Some limitations of the present study should be noted. The ratio of male to female participants was heavily in favour of females. Although we controlled for gender in our study, it would be fruitful to include a more representative sample of men and women in future research. If this is done, then it would be interesting to explore whether gender differences exist in terms of misattribution errors, as they have been reported previously regarding expression processing (e.g., Rotter & Rotter, 1988). Another potentially interesting avenue would be to see if the gender of the faces presented influences facial expression processing in aggressive individuals. Previous research has suggested that people look for particular cues on faces that they expect to see in men and women and consequently associate certain emotions to each gender (Hess, Adams, & Kleck, 2004). For example, thicker eyebrows indicate perceptions of dominance, a characteristic that can be expressed with anger (Zebrowitz, 1997) and is typical for a male face (Brown & Perrett, 1993). As a result, angry expressions are typically identified faster and more accurately when portrayed by a male, as opposed to a female face (Becker, Kenrick, Neuberg, Blackwell, & Smith, 2007). Moreover, one sex may portray certain expressions to a clearer, more interpretable level than the other. This raises questions about whether aggressive individuals’ will show these same male anger superiority effects and establish if anger is equally misattributed across male and female faces. One potential outcome is that aggressive individuals will misattribute anger to non-angry expressions more so in male faces.

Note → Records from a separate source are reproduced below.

Computed values

In3Te2SeS in P-1
functional: r2SCAN
mean distance from Se to its 5 nearest neighbours: 2.865 Å

Pb6Te3SeBr4 in P1, #1
functional: r2SCAN
mean distance from Se to its 5 nearest neighbours: 3.054 Å

FeCu4Se2S2 in Fmm2, #42
functional: r2SCAN
mean distance from Se to its 5 nearest neighbours: 2.414 Å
Q: What does PBEsol give for Cu4AlGa3Te8 in P1?
A: The enthalpy of formation is -0.17 eV per atom.

Q: What does RPA@r2SCAN give for Cr3Si-type Mo<sub>3</sub>Sn?
A: The enthalpy of formation is -0.02 eV per atom.

Task: estimate the rMS-RPBEl result for Au<sub>3</sub>GaSbBi in P2<sub>1</sub>/m (remark: doubtful: it includes the strain energy of another functional's geometry).
Answer: enthalpy of formation -0.10 eV per atom

Q: What does rSCAN give for Sn<sub>3</sub>Se<sub>4</sub>Te<sub>2</sub> in P-6m2 (remark: doubtful: it includes the strain energy of another functional's geometry)?
A: The enthalpy of formation is -0.09 eV per atom.

Task: estimate the PBEsol result for MnCr<sub>6</sub>Ga<sub>6</sub> intermetallic in Immm.
Answer: enthalpy of formation 0.06 eV per atom

Q: What does PBEsol give for AgSbS2 in I41/amd?
A: The enthalpy of formation is -0.18 eV per atom.
As measured, AgSbS2 (phase not stated) has a formation enthalpy of -103 kJ/mol (298 K, EMF).

Q: What does r2SCAN+D3(BJ) give for Hf3Pt2S7Se3 in P3m1?
A: The enthalpy of formation is -1.25 eV per atom.

Q: What does r2SCAN give for NbAg in P4/nmm?
A: The enthalpy of formation is 0.25 eV per atom.

Q: What does PET-OMat-S (machine-learned potential) give for yttrium nickel germanide (YNiGe) in P6<sub>3</sub>/mmc?
A: The enthalpy of formation is -0.77 eV per atom.

Task: estimate the HSE06 result for Sr<sub>2</sub>Ca<sub>2</sub>Sn<sub>3</sub>GeN<sub>4</sub> in Pm.
Answer: enthalpy of formation -0.45 eV per atom

Task: estimate the SevenNet-0 (machine-learned potential) result for SrCaCd<sub>4</sub>Al<sub>4</sub>N<sub>8</sub> in P1.
Answer: enthalpy of formation -0.54 eV per atom

Task: estimate the PET-OMat-S (machine-learned potential) result for NbRh<sub>8</sub> intermetallic in I4/mmm.
Answer: enthalpy of formation -0.20 eV per atom

Task: estimate the PBEsol result for strontium manganese nickel arsenide (SrMnNiAs<sub>2</sub>) in I-4m2.
Answer: enthalpy of formation -0.63 eV per atom

Q: What does r2SCAN+rVV10 give for gold copper germanide (Au<sub>2</sub>CuGe<sub>4</sub>) in R-3m?
A: The enthalpy of formation is 0.16 eV per atom.

Task: estimate the HSE06 result for Zr<sub>3</sub>Ru intermetallic in Pm-3n (remark: doubtful: it includes the strain energy of another functional's geometry).
Answer: enthalpy of formation -0.13 eV per atom

Q: What does PBEsol give for magnesium scandium hafnium oxide (MgSc<sub>2</sub>HfO) in P4/mmm?
A: The enthalpy of formation is -1.18 eV per atom.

[DFT-r2SCAN] monoclinic HfO2 (space group P2_1/c), interstitial hydrogen paired with carbon incorporated on the oxygen sublattice, charge +3, at a 3-fold site of O, C1 symmetry, local vibrational mode: the 5th highest of 5, an asymmetric O-C-O stretch (remark: its lab check passed, but had no case like this): ¹²C→¹³C isotope shift of the harmonic frequency for the defect's C atom = -21.6 1/cm
[DFT-PBEsol] wurtzite GaN with In on 8.33% of the cation sites, (0001) film at +2% biaxial strain, one quasi-random Ga44In4N48 cell (remark: not checked against measurements): a-axis length = 3.276 Å, cell parameter c = 5.175 Å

First-principles data

formula  space group  case  method  result
anatase-type ZrO2  I41/amd  (110) surface, 7.1 Å film  DFT (PBEsol)  ionisation energy 5.9 eV
InCuAgPd2  #160  Hg incorporated on the Ag sublattice, on 1 of 7 sublattice sites  DFT (PBEsol)  electronic density of states near the Fermi level (within about 0.4 eV) 0.508 states/eV per atom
| compound | space group | functional | result |
|---|---|---|---|
| Sc2Mg2Ni | I4/mmm | r2SCAN | colour CIELAB (L*) 80; colour CIELAB (a*) 1; colour CIELAB (b*) 6; colour CIELAB (C*) 6 |
| KLiHgS2 | I-4m2 | r2SCAN | nearest neighbours (Hg–S) 2.57 Å; nearest neighbours (Li–S) 2.57 Å; nearest neighbours (K–S) 3.48 Å |
| Ca2Pd4As3 | I-4m2 | r2SCAN | plasma frequency 3.44 eV; rms Fermi velocity 5.02 ×10⁵ m/s; resistivity times mean free path 21.5 ×10⁻¹⁶ Ω m²; lowest plasma frequency 2.30 eV; highest plasma frequency 3.89 eV; resistivity times mean free path along best axis 17.1 ×10⁻¹⁶ Ω m² |
| Sc3RuPt2 | P-3m1 | r2SCAN | absorption of a small sphere in water (400 to 700 nm) 21 μm²/μm³; absorption of a small sphere in water (700 to 1350 nm) 6.6 μm²/μm³ |
| RbHg2InCl8 | P-1 | r²SCAN+rVV10 | energy of formation -1.3 eV per atom |
| SnP2N4 | Cmm2 | r2SCAN | bulk modulus 80 GPa |
| C12H13N3S | P-1 | r²SCAN+rVV10 | energy of formation 0.0 eV per atom |
| Nb6C3N | R3 | r2SCAN | resistivity times mean free path along worst axis 17.6 ×10⁻¹⁶ Ω m² |
| TiCuB | Cmcm | r2SCAN | nearest neighbours (B–B) 1.75 Å; nearest neighbours (Cu–B) 2.26 Å; nearest neighbours (Ti–B) 2.33 Å |
| Ca2YRuO6 | Pc | r2SCAN | mean spins with what they induce (Ru) 3 μB |
| C15 TmAl2 | - | r2SCAN | electrons per atom (filled shells, Tm 5d) 2.2; band centre from the Fermi level (filled shells, Tm 5d) -1.94 eV; electrons per atom (filled shells, Al 3p) 2.3; band centre from the Fermi level (filled shells, Al 3p) -3.24 eV |
| K3PaTe4 | Cmmm | r²SCAN+rVV10 shifted to the HSE06 gap | theoretical onset above band gap 0.37 eV; onset of direct absorption at 10 per μm 2.29 eV; direct absorption at 589 nm 5.1 per μm; efficiency of an ideal solar cell 0.5 μm thick by direct absorption 18.4 % |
DFT results

| Formula | Space group | Theory | Result |
|---|---|---|---|
| Tl2Ba2O3 | I213 | PBEsol, harmonic | lowest zone-centre optic phonon wavenumber calculated with PBEsol (negative when imaginary) 60 cm⁻¹; PBEsol maximum zone-center phonon frequency without the nonanalytic term 395 cm⁻¹; min ω_ph(q) over cell-doubling q (PBEsol, < 0 if imaginary) 38 cm⁻¹; most negative phonon frequency (PBEsol, 0 if no imaginary modes) 0 cm⁻¹; upper edge of the PBEsol phonon spectrum 457 cm⁻¹; ⟨ω_ph⟩ from PBEsol 159 cm⁻¹ |
| NbSiSb | P4/nmm, tetragonal | vdW-DF-cx | calculated band gap E_g 0.0 eV |
| MgHg5Zn2 | Amm2 | r2SCAN | average volume per atom 22 Å³/atom |
| Cs₂LiSbS₄ | I4̄2m, tetragonal | r2SCAN, of the electrons alone, at long wavelengths | birefringence δ 0.054; RI 1.982 |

The present data suggests that an individual’s ability to identify the emotional state of others from facial expressions is influenced in part by their level of trait physical aggression – although high-aggressive participants’ judgments of angry expressions were intact, those with high levels of this trait commonly mistake non-angry expressions to be angry expressions. This finding supports the notion of a hostile predisposition that influences behaviour when social cue signals have insufficiently been encoded. These findings suggest that our expectations regarding another’s emotionality is partly based on our own personality, which has implications for elucidating how social behaviour and interpersonal interaction are influenced by undesirable traits which are prevalent in everyday life.